Spark does contain two libraries that can be used for machine learning: ML and MLLib. Could you specify which version of Spark you're using please?
MLLib. It was the first machine learning library of Spark. It actually has a very shallow structure and uses RDD to be run on. This is kind of anarchical in MLLib and so you have to look at the code to know which one to use. I'm not sure which language or version you're using, but for Spark 1.6.0 on scala, there's a singleton:
object LogisticRegressionWithSGD {
def train(input: RDD[LabeledPoint], ...) = new LogisticRegressionWithSGD(...).run(input,...)
}
which means that train is to be called as a static method on the object LogisticRegressionWithSGD, but if you have an instance of LogisticRegressionWithSGD there's only a run method:
LogisticRegressionWithSGD.train(rdd, parameters)
// OR
val lr = new LogisticRegressionWithSGD()
lr.run(rdd)
anyway, if you have another version, you sould definitly perfer the super version, i.e. run.
ML. It's the newest library that's based on the use of DataFrame, which is basically an RDD[Row] (a Row is just a sequence of untyped objects) with a schema (ie an object that contains information about the colum names, types, metadata...). I definitly advise you to use this as it enables optimizations! In this case, you should use the fit method which is the method that all the estimators need to implement.
Explanation: The ML library uses the notion of Pipeline (kind of the same as in sci-kit learn). A pipeline instance is basically an array of stages (of type PipelineStage), each one of them being either an Estimator or a Transformer (there are some other types, e.g. Evaluator but I won't get into them here as they are being rare). A Transformer is simply an algorithm that transforms your data, so its main method is transform(DataFrame) and it outputs another DataFrame. An Estimator is a an algorithm that produces a Model (a subtype of Transformer). It's basically any block that needs to fit on data, so it has a function fit(DataFrame) that outputs a Transformer. For instance if you want to multiply all your data by $2$, you only need a transformer that implements a transform method that takes your input and multiply it by $2$. If you need to compute the mean and substract it, you need an estimator that fits on the data to compute the mean and outputs a transformer the substracts the mean learned. So any time you use ML, use the fit and transform methods. It allows you to do something like:
val trainingSet = // training DataFrame
val testSet = // test DataFrame
val lr = new LogisticRegession().setInputCol(...).setOutputCol(...) // + setParams()
val stage = // another stage, i.e. something that implements PipelineStage
val stages = Array(lr, stage)
val pipeline: Pipeline = new Pipeline().setStages(stages)
val model: PipelineModel = pipeline.fit(trainingSet)
val result: DataFrame = model.transform(testSet)
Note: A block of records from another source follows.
{"formula": "SrCa2P2", "sg": "P-3m1", "xc": "r²SCAN", "single-crystal elastic constant C44 [GPa]": 35.71, "ν_VRH": 0.259, "longitudinal sound velocity v_l (polycrystalline) [km s⁻¹]": 5.399, "transverse wave speed c_T in a polycrystalline solid [km s⁻¹]": 3.079, "Debye temperature Θ_D from the average sound velocity [K]": 332.6}
{"formula": "Cs3NaTe4", "sg": "Immm", "xc": "PET-MAD-S 1.6 (machine-learned potential)", "mean atomic volume [Å^3/atom]": 49.7}
{"formula": "Ba4GaO(110) surface", "sg": "Pmn2_1", "case": "12.4 Å film", "xc": "r²SCAN", "average nearest-neighbor distance [Å]": 2.686, "distance between the top and bottom atomic planes of the slab [Å]": 11.49, "shortest interatomic contact [Å]": 2.393}
{"formula": "Au3In3Sn2", "case": "(110)-oriented slab, about 10 Å thick ({110} on the underlying tetragonal axes)", "xc": "r²SCAN", "average DOS within approximately ±0.2 eV of the Fermi level [states/eV per atom]": 0.358}
{"formula": "Ca3SnSe4(110) surface", "sg": "P4/mmm", "case": "8.8 Å film", "xc": "HSE", "average nearest-neighbor distance [Å]": 2.926, "distance between the top and bottom atomic planes of the slab [Å]": 6.024, "shortest interatomic contact [Å]": 2.874}
{"formula": "ordered Ti5Ge1.5Si1.5", "sg": "Amm2", "xc": "HISS", "average DOS within approximately ±0.4 eV of the Fermi level [states/eV per atom]": 0.388}
{"formula": "Ta2WB2", "case": "(100)-oriented slab, about 12 Å thick (on the ordered crystal's own axes), with Mo for the outermost Ta", "xc": "HSE12s", "average DOS within approximately ±0.2 eV of the Fermi level [states/eV per atom]": 0.356}
{"formula": "Fe6Ni8AlGa", "sg": "Cmmm", "xc": "HSE", "remark": "doubtful: it includes the strain energy of another functional's geometry", "formation enthalpy [eV per atom]": -0.22}
{"formula": "CaTlI3", "sg": "P21/m", "case": "sheet, 3 layers", "xc": "vdW-DF-cx", "hole effective mass (harmonic mean over directions) [m_0]": 1.633}
{"formula": "Rb2PdI6", "sg": "I4/m, No. 87", "case": "neutral I-on-Pd antisite, 36-atom cell", "xc": "GGA-PBEsol", "remark": "doubtful", "M_tot per cell [Bohr magnetons]": 0.498, "highest spin magnetic moment among all atomic sites [Bohr magnetons]": 0.112}
{"formula": "Cs2IrClBr5", "sg": "I4mm", "case": "neutral Br vacancy (V_Br) (site 1 of 2), 36-atom cell", "xc": "r²SCAN", "mean radial shift ⟨Δr⟩ of the defect's first neighbours (negative if inward) [Å]": 0.174, "displacement d_max of the most displaced host atom [Å]": 0.174}
{"formula": "A15 V3Ge", "sg": "Pm-3n", "case": "Be substituting for Ge, 1 in 8", "xc": "GGA-PBEsol", "average DOS within approximately ±0.4 eV of the Fermi level [states/eV per atom]": 1.310}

Now if you really want to know why train exists, it's a function inherited by Predictor which itself extends Estimator. Indeed there are a tones of possible Estimators - you could compute the mean, IDF,... When you implement a predictor such as the logistic regression you have an abstract class Predictor that extends Estimator and allows you some shortcuts (e.g. it has a label column, feature column and prediction column). In particular the piece of code already overrides fit to change the schema of your dataframe accordingly to those label/features/prediction and you simply need to implement your own train:
override def fit(dataset: DataFrame): M = {
// This handles a few items such as schema validation.
// Developers only need to implement train().
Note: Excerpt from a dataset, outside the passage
Compound, Space group, Method, Result
Mn3CoNi4, C2/m, DFT (r2SCAN), energy lowering from the most stable collinear to a spiral spin structure 0.0 meV per magnetic atom; spin-spiral rotation angle per unit length 0 ° per nm; deviation from collinearity of the nearest mutually rotated spins in the spin spiral 0.00 °; proportion of the spin-twist energy penalty cancelled by competing interactions 5 %
Br₇Li₇MgMn₆Se₇, "P3, No. 143", r²SCAN+U+rVV10, energy lowering from the most stable collinear to a spiral spin structure 2.1 meV per magnetic atom; spin-spiral rotation angle per unit length 341 ° per nm; modulation period of the spiral spin structure 11 Å; deviation from collinearity of the nearest mutually rotated spins in the spin spiral 89 °
MnAu5, P-3m1, DFT (r2SCAN), energy lowering from the most stable collinear to a spiral spin structure 0.0 meV per magnetic atom; spin-spiral rotation angle per unit length 0 ° per nm; deviation from collinearity of the nearest mutually rotated spins in the spin spiral 0.00 °
Cu₂NaO₂, "C2/m, No. 12", r²SCAN+U, energy lowering from the most stable collinear to a spiral spin structure 1.4 meV per magnetic atom; modulation period of the spiral spin structure 16 Å; deviation from collinearity of the nearest mutually rotated spins in the spin spiral 64 °; spin-spiral rotation angle per unit length 219 ° per nm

transformSchema(dataset.schema, logging = true)
copyValues(train(dataset).setParent(this))
}
protected def train(dataset: DataFrame): M
as you see the train method should be protected/private so not used by an external user.
Related
I am currently working on a research project where I apply multiple pretrained models (for feature extraction), and train a new model, on audio for a classification task. I am using python, pytorch and the dataset/dataloader classes. My typical project structure and software design has become unruly because of the complexity. It is a research project and doesn't need to run "in production", so I would like a minimal solution that abides by the most common patterns for this type of project.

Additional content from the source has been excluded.